Sunday morning dawned sunny and frosty. After days of dreary weather, the sunshine beckoned. I strapped Toby into his harness, grabbed my camera and lenses, and we went out for a long walk.
Our first stop was the unmown yard. All the tall weeds were crystalline - quite lovely to look at.
And just down the road the starlings were flocked in "their" tree. This is a wonderful old oak, full of oak apples and lots of holes. The starlings have moved right in and made each cavity a nest site. It reminds me of Dr. Seuss's book "Thedwick, the Big Hearted Moose." I loved that book as a kid.

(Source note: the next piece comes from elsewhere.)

{"title": "AsH₂C(CH₃)₃(g) → AsHC(CH₃)₃* + H*, at a threefold atom at the trench's edge and the dimer atom that it bears (bare Ga and bare As) on GaAs(001)-β2(2×4)", "sort": "dissociative adsorption", "process": "epitaxy on GaAs from the vapour, or its doping, pretreatment or contamination", "equation": "AsH₂C(CH₃)₃(g) → AsHC(CH₃)₃* + H*", "surface": "GaAs(001)-β2(2×4): two As dimers on top and one in a trench. It is clean. The site is a threefold atom at the trench's edge and the dimer atom that it bears (Ga and As), which are bare. In the equation, * marks a group on the surface.", "molecules": ["tert-butylarsine"], "series": [{"series": "dissociative adsorption, as the reaction changes (crystal: GaAs; face: (001)-β2(2×4); cover of the other sites: none; at a threefold atom at the trench's edge and the dimer atom that it bears (bare Ga and bare As))", "what_changes": "the reaction", "here": "AsH₂C(CH₃)₃(g) → AsHC(CH₃)₃* + H*"}, {"series": "dissociative adsorption, as the site changes (reaction: AsH₂C(CH₃)₃(g) → AsHC(CH₃)₃* + H*; crystal: GaAs; face: (001)-β2(2×4); cover of the other sites: none)", "what_changes": "the site", "here": "at a threefold atom at the trench's edge and the dimer atom that it bears (bare Ga and bare As)"}, {"series": "dissociative adsorption, as the crystal changes (reaction: AsH₂C(CH₃)₃(g) → AsHC(CH₃)₃* + H*; face: (001)-β2(2×4); cover of the other sites: none; site: a threefold atom at the trench's edge and the dimer atom that it bears)", "what_changes": "the crystal", "here": "GaAs, at a threefold atom at the trench's edge and the dimer atom that it bears (bare Ga and bare As)"}], "method": {"slab": "The slab has 7 atomic layers, and was built at the bulk's r²SCAN+rVV10 lattice constants. Its lowest two layers are held, as is the underside's ending of H on three dangling bonds in four. The top's reconstruction and cover were chosen, and weren't tested against others. For this record DFT relaxed all but the 56 held atoms of the slab's 124 (Ga₄₄As₅₆H₂₄), in a periodic cell of 15.97 by 15.97 Å at 90° (2.55 nm²) that is 25 Å high.", "dft": "Plane-wave PAW DFT in our DFT code, with a cutoff of 510 eV (around which the plane waves fade out), the single k-point (0.25, 0.25), Gaussian smearing of 0.02 eV and a dipole correction. Each gas is one molecule in a box, at the same cutoff. Structures were converged on r²SCAN+rVV10's own forces, to 0.03 eV/Å unless a doubt says otherwise, by our optimiser, in which a learned potential only chooses the next point. Each energy is then a single point with a search for lower electronic states, magnetic ones included. The values in HSE06-D3(BJ), rev-vdW-DF2, RPBE and ωB97M-V are such single points on r²SCAN+rVV10's structures, and not those methods' own minima or saddles. RPBE has no dispersion term, so can put a state that dispersion binds, as it does a large adsorbed molecule, far too high.", "search": "Paths were searched with the potential PET-MAD (PET-MAD-S 1.6, learned from r²SCAN without spin), with D3(BJ) added. From 2 choices of reacting atoms it relaxed 112 poses with the bonds half made, tried to climb from 16 of them to saddles, and drove the bonds from 10 other starts, and found 25 paths, repeats included. The choices were of these sorts: AsHC(CH₃)₃ goes to the Ga atom and H to the As atom; AsHC(CH₃)₃ goes to the As atom and H to the Ga atom. 3 of the lowest paths were then tried in DFT. The record gives one that runs downhill from the gas if there is one, and otherwise the lowest, preferring those without side reactions. Each saddle has a negative curvature in DFT, and was followed down on both sides. A lower path, or another reaction altogether, may exist. Any barrier between the gas and the path's start wasn't searched for in DFT.", "zero_point_terms": "They are harmonic, from the vibrations of 10 atoms at and around the reacting bonds, with all the others held.", "warnings": "The optimiser's points go through the program's interface for dynamics, which can warn of a trajectory's energy whenever the search jumps to an unrelated structure. A real change of electronic state at a given structure shows against its single point, and is then listed as a doubt."}, "known_errors": ["This sort of step missed our check against measurements. Against 5 measured activation energies of hydrides' and HCl's sticking on Si(001) and Ge(001), with zero-point terms added and the lowest of our mechanisms for each, r²SCAN+rVV10 was off by 0.35 eV on average (132% of their mean size), and too low in each. On the same structures the error was 0.32 eV (121%) in HSE06-D3(BJ), 0.25 eV (94%) in rev-vdW-DF2, 0.24 eV (88%) in RPBE. Of 4 differences over 0.3 eV between those cases, r²SCAN+rVV10 had the right sign in 4, and was off by 0.14 eV (30%) on average. An apparent activation energy of sticking is only a rough measure of the saddle's energy from the gas.", "In 94 random steps of this kind, a second search with two to four times the tries found a path more than 0.1 eV lower, or one with no barrier, in 6, where barriers averaged 1.0 eV. Six slower ones hadn't ended, and neither search can find a mechanism that wasn't among its routes.", "On our structures, mostly of non-metals, VASP's single points repeated 133 of r²SCAN+rVV10's barriers to 0.008 eV on average (1% of their mean size), and 159 reaction energies to 0.012 eV (1%). A finer k-mesh moved such values by under 0.01 eV on average (under 1%), and by 0.17 eV at most.", "Energies are electronic ones, extrapolated to no smearing, with no zero-point, thermal or entropy terms and no spin–orbit coupling. They hold for this slab and coverage, and the slab's size wasn't varied for this case."], "reacting_bonds": {"site_and_mechanism": "AsHC(CH₃)₃ goes to the Ga atom and H to the As atom", "bonds_to_form": ["As125–Ga14", "H139–As4"], "bonds_to_break": ["As125–H139"]}, "outcome": "One saddle was found on the path.", "values": [{"quantity": "barrier", "definition": "The energy of the saddle less that of the adsorbed complex. The path itself starts 0.18 eV above the latter, and no barrier between those two was calculated.", "eV": {"r²SCAN+rVV10": 1.08, "HSE06-D3(BJ)": 1.17, "rev-vdW-DF2": 1.02, "RPBE": 0.92, "ωB97M-V": 1.45}, "agreement": "The slab's 4 methods with dispersion span 0.43 eV, or 40% of r²SCAN+rVV10's value.", "zero_point_term_to_add_eV": {"r²SCAN+rVV10": -0.1}}, {"quantity": "saddle's energy from the gas", "definition": "The energy of the saddle less that of the reactants apart. It's negative where the saddle lies below the gas's level.", "eV": {"r²SCAN+rVV10": -0.08, "HSE06-D3(BJ)": -0.27, "rev-vdW-DF2": 0.08, "RPBE": 0.82, "ωB97M-V": 0.23}, "agreement": "The slab's 4 methods with dispersion disagree on the sign, and span 0.50 eV. RPBE, without dispersion, has the opposite sign to r²SCAN+rVV10.", "zero_point_term_to_add_eV": {"r²SCAN+rVV10": -0.08}}, {"quantity": "reverse barrier", "definition": "The energy of the saddle less that of the path's end.", "eV": {"r²SCAN+rVV10": 0.82, "HSE06-D3(BJ)": 0.91, "rev-vdW-DF2": 0.78, "RPBE": 0.63, "ωB97M-V": 1.23}, "agreement": "The slab's 4 methods with dispersion span 0.45 eV, or 55% of r²SCAN+rVV10's value.", "zero_point_term_to_add_eV": {"r²SCAN+rVV10": -0.08}}, {"quantity": "adsorption energy", "definition": "The energy of the adsorbed complex less that of the reactants apart. It's negative where the gas binds, before it reacts. Only places near the reacting sites were searched.", "eV": {"r²SCAN+rVV10": -1.16, "HSE06-D3(BJ)": -1.44, "rev-vdW-DF2": -0.94, "RPBE": -0.1, "ωB97M-V": -1.21}, "agreement": "The slab's 4 methods with dispersion agree on the sign, and span 0.50 eV, or 43% of r²SCAN+rVV10's value. RPBE, without dispersion, has the same sign as r²SCAN+rVV10.", "zero_point_term_to_add_eV": {"r²SCAN+rVV10": 0.02}}, {"quantity": "reaction energy", "definition": "The energy of the path's end less that of the reactants apart. It's negative where the step releases energy. The product is the minimum in which this path ends, and may not be the lowest.", "eV": {"r²SCAN+rVV10": -0.9, "HSE06-D3(BJ)": -1.17, "rev-vdW-DF2": -0.7, "RPBE": 0.19, "ωB97M-V": -1.0}, "agreement": "The slab's 4 methods with dispersion agree on the sign, and span 0.47 eV, or 52% of r²SCAN+rVV10's value. RPBE, without dispersion, has the opposite sign to r²SCAN+rVV10.", "zero_point_term_to_add_eV": {"r²SCAN+rVV10": 0.0}}], "rate_constants": {"about": "log₁₀ of rates in s⁻¹ over one saddle at one site, by harmonic transition-state theory. Each takes its method's energies, and r²SCAN+rVV10's quantum vibrations of the atoms that the zero-point terms cover, with those under 50 cm⁻¹ raised to that. The spread is that of the methods with dispersion. It isn't the whole error, since tunnelling, other paths, anharmonic motion and the other atoms' entropy are left out. None is given where a barrier is too low for the theory, or from a molecule that the method binds by under 3kT. They haven't been checked against measurements, and aren't rates of growth or etching.", "tables": [{"of": "From the adsorbed complex over the saddle. The molecule can desorb instead, so this doesn't rank gases by how readily they react.", "rates": [{"celsius": 400, "log10_per_second": {"r²SCAN+rVV10": 5.3, "HSE06-D3(BJ)": 4.6, "rev-vdW-DF2": 5.8, "RPBE": null, "ωB97M-V": 2.6}, "spread_in_decades": 3.2}, {"celsius": 550, "log10_per_second": {"r²SCAN+rVV10": 6.7, "HSE06-D3(BJ)": 6.2, "rev-vdW-DF2": 7.1, "RPBE": null, "ωB97M-V": 4.5}, "spread_in_decades": 2.6}, {"celsius": 700, "log10_per_second": {"r²SCAN+rVV10": 7.7, "HSE06-D3(BJ)": 7.2, "rev-vdW-DF2": 8.0, "RPBE": null, "ωB97M-V": 5.8}, "spread_in_decades": 2.2}]}, {"of": "Backwards from the path's end over the saddle.", "rates": [{"celsius": 400, "log10_per_second": {"r²SCAN+rVV10": 7.2, "HSE06-D3(BJ)": 6.5, "rev-vdW-DF2": 7.5, "RPBE": 8.6, "ωB97M-V": 4.1}, "spread_in_decades": 3.4}, {"celsius": 550, "log10_per_second": {"r²SCAN+rVV10": 8.2, "HSE06-D3(BJ)": 7.7, "rev-vdW-DF2": 8.5, "RPBE": 9.4, "ωB97M-V": 5.7}, "spread_in_decades": 2.8}, {"celsius": 700, "log10_per_second": {"r²SCAN+rVV10": 9.0, "HSE06-D3(BJ)": 8.5, "rev-vdW-DF2": 9.2, "RPBE": 10.0, "ωB97M-V": 6.8}, "spread_in_decades": 2.4}]}]}, "states": {"about": "All of these are r²SCAN+rVV10's, unless a key names another method. An atom's number is its place in the cell, and a bonded neighbour is any atom within about 1.3 times the sum of the covalent radii, which at a saddle can be a mere contact. Energies count from the surface before the step, with any arriving gas far away. An imaginary wavenumber is from DFT's curvature along a direction that the optimiser's model gave, so its size is a lower limit. Stiff vibrations are the harmonic ones above 1300 cm⁻¹, of the atoms around the reacting bonds alone. Bader's charges are left out where their basins were doubtful, and on a slab with covalent bonds between like atoms, where their signs can mislead. Löwdin's are on another scale, and are too positive by the electrons that their orbitals miss, as their mean shows. A slab's gap and edges are those of the whole thin slab at its k-points, surface states and underside included, so they aren't the material's own. Those points omit Γ, so they can overstate even the slab's gap, and serve only to compare states. Where a molecule has no bound empty level, its LUMO is a state of its box. The dipole is the whole cell's, and is positive where its positive end is on top.", "in_order": [{"state": "the surface before the step", "is": "a minimum", "bonded_neighbours_Å": {"As4": "Ga14 2.39, Ga13 2.52, As6 2.51", "Ga14": "As4 2.39, As31 2.41, As27 2.46"}, "loewdin_charges_e": {"As4": -0.03, "Ga14": 0.23, "mean of all atoms": 0.03}, "gap_eV": {"r²SCAN+rVV10": 1.57, "HSE06-D3(BJ)": 2.01}, "band_edges_from_the_vacuum_eV": {"r²SCAN+rVV10": {"highest_filled": -5.35, "lowest_empty": -3.77}, "HSE06-D3(BJ)": {"highest_filled": -5.56, "lowest_empty": -3.55}}, "dipole_e_Å": -0.84}, {"state": "the arriving gas", "is": "a molecule of AsC₄H₁₁", "lengths_Å": {"As125–H139": 1.52}, "stiff_vibrations_per_cm": [2159, 2173], "bonded_neighbours_Å": {"As125": "H140 1.52, H139 1.52, C126 2.01", "H139": "As125 1.52"}, "loewdin_charges_e": {"As125": 0.2, "H139": 0.0, "mean of all atoms": 0.03}, "homo_lumo_gap_eV": {"r²SCAN+rVV10": 5.76, "HSE06-D3(BJ)": 5.99}}, {"state": "the adsorbed complex", "is": "a minimum off the path, the lowest that was found with the gas whole, which may lie at another site", "energy_eV": -1.16, "lengths_Å": {"As125–H139": 1.51, "As125–Ga14": 2.56, "As125–As27": 3.77}, "stiff_vibrations_per_cm": [2204, 2238], "bonded_neighbours_Å": {"Ga14": "As4 2.43, As31 2.44, As27 2.50, As125 2.56", "As27": "Ga11 2.45, Ga43 2.46, Ga14 2.50, Ga44 2.57", "As125": "H139 1.51, H140 1.51, C126 1.99, Ga14 2.56", "H139": "As125 1.51"}, "loewdin_charges_e": {"Ga14": 0.06, "As27": -0.06, "As125": 0.47, "H139": 0.04, "mean of all atoms": 0.03}, "gap_eV": {"r²SCAN+rVV10": 1.6, "HSE06-D3(BJ)": 2.03}, "dipole_e_Å": -0.35}, {"state": "the path's start", "is": "a minimum", "energy_eV": -0.98, "lengths_Å": {"As125–Ga14": 2.65, "H139–As4": 3.29, "As125–H139": 1.51}}, {"state": "the saddle", "is": "a saddle", "energy_eV": -0.08, "lengths_Å": {"As125–Ga14": 2.47, "H139–As4": 1.83, "As125–H139": 1.81}, "angles_deg": {"H139–As125–Ga14": 77, "As125–H139–As4": 123}, "imaginary_wavenumber_per_cm": 702, "stiff_vibrations_per_cm": [2192], "bonded_neighbours_Å": {"As4": "H139 1.83, Ga14 2.48, Ga13 2.52, As6 2.49", "Ga14": "As31 2.42, As125 2.47, As27 2.48, As4 2.48", "As125": "H140 1.51, H139 1.81, C126 2.03, Ga14 2.47", "H139": "As125 1.81, As4 1.83"}, "loewdin_charges_e": {"As4": -0.02, "Ga14": 0.06, "As125": 0.24, "H139": 0.06, "mean of all atoms": 0.03}, "gap_eV": {"r²SCAN+rVV10": 1.57, "HSE06-D3(BJ)": 2.01}, "dipole_e_Å": -0.46}, {"state": "the path's end", "is": "a minimum", "energy_eV": -0.9, "lengths_Å": {"As125–Ga14": 2.45, "H139–As4": 1.51, "As125–H139": 3.66}, "stiff_vibrations_per_cm": [2131, 2192], "bonded_neighbours_Å": {"As4": "H139 1.51, Ga13 2.48, Ga14 2.52, As6 2.49", "Ga14": "As125 2.45, As31 2.47, As4 2.52, As27 2.52", "As125": "H140 1.52, C126 2.02, Ga14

Toby and I don't do any skiing these days. A) there's no snow, and b) with his poor coordination and arthritis, it's just not in the cards any more. Still, that's no reason to let the skijoring harness gather dust! It is a wonderful rig for walks. He doesn't get strangled and he can wander about while still attached to me, and both my hands are free! It's a beautiful thing.
The frosty grasses were just delightful. I tried applying some of the techniques I picked up at the photography class at work a week previously.
We walked the 2.5 miles (give or take) around our "block." I was surprised to find so little to photograph along two of the four sides. I spent a lot of time shooting the frosty grasses and weeds along the first leg, and then shooting the frost and water drops along the third leg. The other two sides were a bit of a bust.
This bit of flowery board caught my attention. It was the remains of what I presume was a no trespassing sign. Apparently they used whatever wood or board was to hand - it looks like the scraps of wallpaper are still clinging to it. Sort of sad. What was the board part of originally?
If you have followed my blog for a while, you know I have a fascination with water drops. I am ever trying to master capturing their images...and the reflections they hold.
By the time we were coming down the third side, the sun had melted much of the frost. Add to this the heat from Toby's footpads, and his feet left behind dewy tracks in the road.
And even though wild cucumber is pretty common here, I still love it. I only ever saw it once where I grew up, until a couple years ago when I discovered a vine crawling up a utility pole just down the street from my folks' house. It's a neat plant, with nifty fruits.
My days are just packed with work. I have so little time to get out and explore. I keep telling myself that the next season things will be better, but in truth I fear that it will be some time before I am able to spend as much time wandering as I used to in the Adirondacks. But hope springs eternal.